**ASSIGNMENT:**
List every kind of event that the article on executives and social media, given below, says the professional event on a Thursday evening could be.

**DOCUMENT EXTRACT:**

*** Begin section ***

Why Executives Can't Afford to Ignore Social Media

I recently spoke to a room of local Saint Louis area executives and business owners at a luncheon for the United Way of Saint Louis' de Tocqueville Society members. Membership in the Tocqueville Society is granted to individuals who contribute at least $10,000.00 annually to a member United Way. 

The topic was "Social Media for Executives," and based on my research, I decided to use an analogy to help these business leaders understand why now is the time - they cannot afford to ignore social media. I also added some figures showing that social media engagement in business can help drive results to the bottom line, and some tips for getting started. Below is an outline I produced for my presentation.

"The world has changed, and consumers, employees, and stakeholders now expect to engage with companies and their brands through social media," says Matteo Tonello, managing director of corporate leadership at The Conference Board. 

My goal today is to help you understand:

  1. Why your organization should be putting effort into social media, 
  2. Or...Why you as a person, as a professional, might want to take a step further into social media, beyond what you do today. 

Let’s start by taking a new look at something you’ve always done.

You are walking into a professional event. It's a Thursday evening, and you are by yourself as you get out of your car and check in at the registration table.

It could be a large charity ball, a banquet, an awards ceremony, or a meeting of the minds - a local networking group you enjoy.

*** End section ***

**DATA SEGMENT:**

*** Begin section ***

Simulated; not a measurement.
{"formula": "ZnGa3ON3", "space_group": "P1", "property": "point defect", "of": {"defect": "N vacancy", "site": ["N", "1a", 0.1498, 0.326, 0.4403]}, "method": {"name": "HSE06 supercell at one k-point, with the atoms held where r²SCAN left them after a search in PBEsol, and corrected for its size", "program": "VASP 6.6.1, with our DFT code for the band gap and the permittivities, and pydefect 0.10.1 for the correction", "known_error": "Seven anion vacancies' levels were 0.5 eV from measured ones on average."}, "notes": ["The remaining notes are on the crystal's structure and ground state.", "The gap of an oxide of Zn, Cd, In or tetravalent Sn in r²SCAN is often half the real one."], "caution": "Some of these results are doubtful; see the notes after them.", "structure": {"cell": {"a": 6.395, "b": 6.395, "c": 10.393, "alpha": 90.03, "beta": 90.05, "gamma": 119.99}, "sites": [["Zn", "1a", 0, 0, 0], ["Zn", "1a", 0.1609, 0.8238, 0.2469], ["Zn", "1a", 0.4902, 0.496, 0.4992], ["Zn", "1a", 0.6615, 0.8387, 0.7503], ["Ga", "1a", 0.1494, 0.3239, 0.7559], ["Ga", "1a", 0.1569, 0.3376, 0.2557], ["Ga", "1a", 0.1579, 0.8303, 0.7543], ["Ga", "1a", 0.4832, 0.9973, 0.0055], ["Ga", "1a", 0.4829, 0.487, 0.0044], ["Ga", "1a", 0.5011, 0.0031, 0.5057], ["Ga", "1a", 0.6481, 0.828, 0.2561], ["Ga", "1a", 0.6577, 0.3231, 0.7541], ["Ga", "1a", 0.6584, 0.3285, 0.2543], ["Ga", "1a", 0.983, 0.4841, 0.5039], ["Ga", "1a", 0.985, 0.0023, 0.5061], ["Ga", "1a", 0.9913, 0.4963, 0.0042], ["O", "1a", 0.1554, 0.8286, 0.4501], ["O", "1a", 0.4846, 0.4846, 0.7016], ["O", "1a", 0.6442, 0.8216, 0.9498], ["O", "1a", 0.9831, 1.0011, 0.1995], ["N", "1a", 0.1498, 0.326, 0.4403], ["N", "1a", 0.1599, 0.338, 0.9402], ["N", "1a", 0.16, 0.8228, 0.9407], ["N", "1a", 0.4841, 0.9993, 0.69], ["N", "1a", 0.4898, 0.4957, 0.1915], ["N", "1a", 0.4992, 0.0016, 0.1899], ["N", "1a", 0.6564, 0.3294, 0.9406], ["N", "1a", 0.6594, 0.3262, 0.4404], ["N", "1a", 0.6602, 0.8367, 0.441], ["N", "1a", 0.9837, 0.4865, 0.19], ["N", "1a", 0.9896, 0.4962, 0.6905], ["N", "1a", 0.9998, 0.9996, 0.6908]], "relaxed_in": "r²SCAN", "starting_structure": "a calculated one from the Open Quantum Materials Database"}, "values": {"host_band_gap_eV": 2.61, "stable_charges": [3, 1, 0], "further_charges_may_be_stable": true, "transition_levels": [{"charges": "+3/+1", "above_valence_band_eV": 0.39, "below_conduction_band_eV": 2.22}, {"charges": "+1/0", "above_valence_band_eV": 2.58, "below_conduction_band_eV": 0.03, "kind": "shallow donor"}]}, "ground_state": {"method": "r²SCAN", "program": "our DFT code", "energy_above_hull_meV_per_atom": 32, "magnetic_order": "none"}, "notes_on_the_results": {"notes": ["Charges from +3 to −1 were calculated, in a supercell of 96 atoms whose images lie 11.1 Å apart. There, at one mean-value k-point, away from Γ, VASP relaxed 15 defect structures with PBEsol, and then, with r²SCAN, the best at each charge that the defect held. A relaxation stops, often at its first step in the second functional, once it is predicted to gain under 4 meV more in the first or 8 meV in the second, and that gain is counted. One that runs out of steps may have up to 50 meV left. The size correction (after Kumagai and Oba) uses a static permittivity of 9.6 to 10.9 by axis. Of three sites it is on the one that is lowest at a charge of +3, by 0.13 and 0.81 eV in PBEsol. Its other charges were started only there, and on another site its levels may differ. Of the twelve sites that N has, only three were calculated.", "VASP then ran HSE06 on five of the defect's structures and on the perfect cell, with the atoms held. Those are the states that were stable in r²SCAN or might become so, and the hybrid hasn't tested any other charge. The valence-band top is the perfect cell's highest level, moved by r²SCAN's step from its k-point to the true top, and the gap of 2.6 eV is HSE06's by our DFT code.", "As the Fermi level rises through the gap, the defect's charge goes from +3 to +1, then 0. (+3/+1) lies 0.39 eV above the valence-band top and 2.22 eV below the conduction-band bottom. It takes more than one electron at once (negative U), and there the charge +2 lies 0.14 eV higher. (+1/0) is shallow: no deeper state of its electron was found, and a hydrogen-like model with a calculated band mass of 0.19 free-electron masses binds it by roughly 0.026 eV. No negative state was found to be stable in the gap (though the crossing (+1/−1) lies only 0.25 eV inside the conduction band).", "Counting from the valence-band top, the study from r²SCAN's energies, in the same gap, has (+3/+1) at 0.34 eV; (+1/0) at 2.55 eV.", "At a charge of +3, its 3 nearest Ga (at first 1.92 Å away) move about 0.5 Å outwards, and its nearest Zn (at first 1.98 Å away) moves about 0.35 Å outwards. At a charge of +1, its 3 nearest Ga (at first 1.92 Å away) move by under 0.05 Å on average, and its nearest Zn (at first 1.98 Å away) moves about 0.1 Å inwards.", "No search was made for a distortion that traps its electron on the host's atoms, and one so light is taken to stay free.", "The study in r²SCAN has these doubts, which the hybrid hasn't tested. With the Fermi level at the valence-band top, O on N's site and a distant vacancy of O together cost 1.5 eV less, so there this vacancy may turn into such a pair.", "A shallow level's depth isn't the hybrid's own, since the model takes its mass and permittivity from the study in r²SCAN. HSE06 often makes so wide a gap too narrow, by a few tenths of an eV or, in the widest, by over 2 eV, so levels may lie further from one edge or both than is given, and one just inside the true gap may be missed."]}, "run_times": {"this_property": ["Our DFT code, r²SCAN single point (32 atoms, 32 k-points): 27 s on 4 vCPUs (Intel Xeon 6975P-C).", "Our DFT code, HSE06 single point (32 atoms, 32 k-points): 8.1 min on 16 vCPUs (AMD EPYC).", "Our DFT code, r²SCAN single point with band energies (32 atoms, 60 k-points, bands at 4 k-points): 56 s on 16 vCPUs (Intel Xeon).", "Our DFT code, r²SCAN DFPT Γ-point phonons, permittivity and Born charges with their ground state (32 atoms, 60 k-points, 120-point k-mesh for the density and further k-points of its own for the field's response): 13 min on 16 vCPUs (AMD EPYC).", "pydefect, finite-size charge corrections, 20 runs: 2 to 3 s each on 4 vCPUs (AMD EPYC), summing to 46 s.", "Its runs, timed or not, include those on the perfect crystal, and the semilocal search for the defect's structures."]}}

*** End section ***

**ANSWER SECTION:**
- A large charity ball
- A banquet
- An awards ceremony
- A meeting of the minds - a local networking group you enjoy